I liked the Sinestro Corps storyline and I’ve been reading the lead up to this month’s big event: Blackest Night.  This first issue was very good.  The GL issues have been a bit hard for me to follow because I know very little about GL history and its been hard to connect with these characters.  I also don’t really understand all of the multicolor lantern corps that are popping up and what is the purpose of the Black Lantern Corps which at the center of this storyline the Blackest Night.  All I know and understand is whoever or whatever is behind all this is recruiting the bodies of deceased super-heroes and super-villains.  The Black Hand who is a long standing GL villain, killed himself only to be resurrected as a Black Lantern and he’s become the unofficial squad leader of the corps.

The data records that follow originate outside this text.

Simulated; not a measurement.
{"formula": "LiScHfS4", "space_group": "Imma", "property": "Bader charges", "method": {"name": "r²SCAN, with Bader's analysis of the density", "program": "our DFT code", "known_error": "In our tests on over 100 crystals, our DFT code's and VASP's mean charges of an element differed by 0.01 e in the median, and by about 0.3 e at most, in perchlorates, where our DFT code's match a calculation with all the electrons."}, "notes": ["A Bader charge is not an oxidation state: in a salt it's usually smaller, and in an alloy it also counts how the atoms share the space.", "Our own script averages the atoms' charges, and gives any maximum of the density on a bond between two like atoms of a non-metal or metalloid to those atoms.", "The values leave out spin–orbit coupling.", "The remaining notes are on the crystal's structure and ground state.", "The gap in r²SCAN is typically 20 to 30% too narrow, by our tests."], "values": {"mean_charges_e": {"Li": 0.89, "Sc": 1.89, "Hf": 2.29, "S": -1.27}, "mean_basin_volumes_Å3": {"Li": 3.7, "Sc": 10.1, "Hf": 12.2, "S": 30.6}}, "structure": {"cell": {"a": 7.458, "b": 7.504, "c": 10.598}, "sites": [["Li", "4e", 0, 0.25, 0.6198], ["Sc", "4a", 0, 0, 0], ["Hf", "4c", 0.25, 0.25, 0.25], ["S", "8h", 0, 0.0162, 0.2455], ["S", "8i", 0.2365, 0.25, 0.0112]], "relaxed_in": "r²SCAN", "starting_structure": "a calculated one from the Alexandria database"}, "ground_state": {"method": "r²SCAN", "program": "our DFT code", "energy_above_hull_meV_per_atom": 0, "magnetic_order": "none"}, "run_times": {"this_property": ["Our DFT code, r²SCAN single point with Bader charges (14 atoms, 5×5×5 k-mesh): 22 s on 4 vCPUs (Intel Xeon)."]}}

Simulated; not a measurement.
{"formula": "SrMgNi2In4", "space_group": "Amm2", "property": "Bader charges", "method": {"name": "r²SCAN, with Bader's analysis of the density", "program": "our DFT code", "known_error": "In our tests on over 100 crystals, our DFT code's and VASP's mean charges of an element differed by 0.01 e in the median, and by about 0.3 e at most, in perchlorates, where our DFT code's match a calculation with all the electrons."}, "notes": ["Sites are numbered by element in the order of the structure's list, and are given only where an element's atoms differ by 0.05 e or more.", "A Bader charge is not an oxidation state: in a salt it's usually smaller, and in an alloy it also counts how the atoms share the space.", "Our own script averages the atoms' charges, and gives any maximum of the density on a bond between two like atoms of a non-metal or metalloid to those atoms.", "Electrons between the atoms, as in an electride, count as an atom's unless the density has a maximum there."], "values": {"mean_charges_e": {"Sr": 1.28, "Mg": 1.49, "Ni": -0.87, "In": -0.26}, "charges_of_unlike_sites_e": {"Ni1": -0.72, "Ni2": -1.03, "In1": -0.31, "In2": -0.2}, "mean_basin_volumes_Å3": {"Sr": 18.3, "Mg": 8.4, "Ni": 19.6, "In": 25.7}}, "structure": {"cell": {"a": 7.612, "b": 4.341, "c": 10.202}, "sites": [["Sr", "2a", 0, 0, 0], ["Mg", "2b", 0.5, 0, 0.1183], ["Ni", "2a", 0, 0, 0.2808], ["Ni", "2b", 0.5, 0, 0.8483], ["In", "4c", 0.2094, 0, 0.708], ["In", "4c", 0.3101, 0, 0.4079]], "relaxed_in": "r²SCAN", "starting_structure": "a calculated one from the Open Quantum Materials Database"}, "ground_state": {"method": "r²SCAN", "program": "our DFT code", "energy_above_hull_meV_per_atom": 93, "magnetic_order": "none"}, "run_times": {"this_property": ["Our DFT code, r²SCAN single point with Bader charges (8 atoms, 540 k-points): 53 s on 4 vCPUs (AMD EPYC)."]}}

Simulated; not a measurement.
{"formula": "NaCrSi2O6", "space_group": "C2/c", "property": "the elastic constants, and the bulk, shear and Young's moduli", "method": {"name": "small strains, starting from the crystal as relaxed in vdW-DF3-opt2", "program": "VASP 6.6.1", "run_in": "vdW-DF3-opt2", "as_run": ["VASP strained the relaxed crystal, in vdW-DF3-opt2."], "in_general": "The cell is strained slightly along each independent direction, its atoms are relaxed, and the elastic constants are read from the stresses, in the ground state's own method and magnetic order. The moduli are Hill's means for a dense polycrystal at 0 K. They say how a perfect crystal gives at first, and nothing of when it yields or breaks. Our DFT code, VASP or ABINIT gives the forces and stresses, and our own scripts fit the constants to them. Outside our DFT code they also relax the atoms, and they correct VASP's stress for its cutoff."}, "notes": ["VASP strained the relaxed crystal, in vdW-DF3-opt2."], "structure": {"cell": {"a": 9.623, "b": 8.699, "c": 5.278, "beta": 107.35}, "sites": [["Na", "4e", 0, 0.1992, 0.25], ["Cr", "4e", 0, 0.5911, 0.25], ["Si", "8f", 0.2073, 0.0927, 0.7674], ["O", "8f", 0.1135, 0.419, 0.1368], ["O", "8f", 0.1393, 0.2614, 0.6928], ["O", "8f", 0.1452, 0.0121, 0.9943]], "relaxed_in": "vdW-DF3-opt2", "starting_structure": "a measured one from the Crystallography Open Database"}, "values": {"bulk_modulus_in_GPa": 122, "shear_modulus_in_GPa": 72, "Young's_modulus_in_GPa": 182}, "notes_on_the_results": {"notes": ["Elastic constants in GPa (atoms relaxed under strains of about 1%, x along a and y in the plane of a and b): C₁₁ = 224, C₁₂ = 89.7, C₁₃ = 58.5, C₂₂ = 205, C₂₃ = 61.0, C₃₃ = 275, C₄₄ = 66.4, C₅₅ = 49.9, C₆₆ = 96.8, C₁₅ = 16.2, C₂₅ = 11.8, C₃₅ = 16.5, C₄₆ = −1.7.", "A polycrystal, by Hill's mean: bulk modulus 122 GPa, shear modulus 72.5 GPa, Young's modulus 182 GPa, Poisson's ratio 0.25."]}, "run_times": {"this_calculation": ["The learned potential PET-OMat, finite-difference Hessian to precondition DFT's relaxation, 9 runs (20 atoms): 10 to 13 s each on 4 vCPUs (AMD EPYC), summing to 1.8 min.", "VASP, vdW-DF3-opt2 relaxation in a fixed cell for the elastic constants, 9 runs (20 atoms, 90 k-points, spin-polarised): from 3.9 min (2 steps) to 11 min (4 steps) on 32 vCPUs (AMD EPYC), summing to 71 min.", "Together these used 38 vCPU-hours."]}}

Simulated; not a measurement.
{"formula": "MgOsO4", "space_group": "Cmmm", "property": "orbital make-up of the electronic states", "method": {"name": "r²SCAN, with Löwdin's projections of the states", "program": "our DFT code", "known_error": "In our tests on 61 crystals, our DFT code and VASP agreed within 0.05 eV on a centre and 1 point on a share nine times in ten, but another choice of orbitals often changes a share by 10 to 60% of itself, and typically moves a centre by 0.1 eV, or by 0.3 for an early metal's d and 0.7 for a metal's p."}, "notes": ["Our DFT code projects the states on free atoms' orbitals, made orthogonal by Löwdin's method, and our own script averages over energy, so counts and shares are approximate.", "A shell's centre is the mean energy of the middle 80% of its filled states, over all its element's atoms, and its marks are the means around their 10% and 90% points. Its count includes its share of the bonds, so a formally empty shell has one too.", "What a shell has below the lowest energy that is counted, as in the 2s bands of N, O and F, is left out, so its count can be short.", "Energies are from the valence-band top, and states are counted down to −12 eV. A shell may have gaps between its marks, so its centre is a mean and needn't be a level. Weight in a distant band can pull a mark far out, and the centre too.", "The shares of the highest filled and the lowest empty state are means over any states that are degenerate with them. Those within 0.3 eV can differ, since a flatter band nearby can outweigh that state.", "The rest of the states lies in shells that aren't named, such as most elements' outer s, or in no orbital, as between the atoms. Most metals' empty p shells aren't projected on, so their neighbours' counts and shares take in part of that weight.", "These states are calculated without spin–orbit coupling, which would split Os 5d."], "caution": "The crystal's structure or ground state is in some doubt; see the notes after the results.", "structure": {"cell": {"a": 6.386, "b": 6.496, "c": 3.132}, "sites": [["Mg", "2a", 0, 0, 0], ["Os", "2c", 0.5, 0, 0.5], ["O", "4h", 0.2194, 0, 0.5], ["O", "4i", 0, 0.3112, 0]], "relaxed_in": "r²SCAN", "starting_structure": "a calculated one, made by putting other elements into a structure from the Materials Project or the Crystallography Open Database and relaxing it with the learned potential PET-OMat"}, "values": {"filled_shells": {"Os 5d": {"electrons_per_atom": 5.1, "centre_eV": -4.93, "lower_mark_eV": -7.6, "upper_mark_eV": -0.4}, "O 2p": {"electrons_per_atom": 4.9, "centre_eV": -4.22, "lower_mark_eV": -7.2, "upper_mark_eV": -2.0}}, "shares_within_0.3_eV_of_the_valence_band_top_percent": {"Os 5d": 62, "O 2p": 35, "the rest": 4}, "shares_within_0.3_eV_of_the_conduction_band_bottom_percent": {"Os 5d": 54, "O 2p": 43, "the rest": 3}, "shares_of_the_highest_filled_state_percent": {"Os 5d": 59, "O 2p": 38, "the rest": 3}, "shares_of_the_lowest_empty_state_percent": {"Os 5d": 56, "O 2p": 39, "the rest": 5}}, "ground_state": {"method": "r²SCAN", "program": "our DFT code", "energy_above_hull_meV_per_atom": 5, "magnetic_order": "none"}, "notes_on_the_results": {"notes": ["The remaining notes are on the crystal's structure and ground state.", "In r²SCAN, a gap as narrow as this crystal's is often half the real one, or less."]}, "run_times": {"this_property": ["Our DFT code, r²SCAN single point with density of states (6 atoms, 441 k-points, 2,592-point k-mesh for the density of states): 22 s on 4 vCPUs (Intel Xeon)."]}}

Our story begins on the anniversary of Superman’s “death”.  When it was believed that Superman was dead, the government declared it a day of national mourning.  When he was resurrected, the day became a day to honor the deceased super-heroes who’ve fallen in the line of duty.  In Coast City, the day takes a special meaning as they honor the dead civilians who died at the hands of Mongul and the Cyborg Superman. 

In the beginning of the issue we see Black Hand unearthing Bruce Wayne’s body and talking to his skull.  In a perverse homage to Hamlet, Black Hand speaks and then licks Bruce’s skull and says that he is connected to them all.  Does Black Hand know that Bruce is really alive?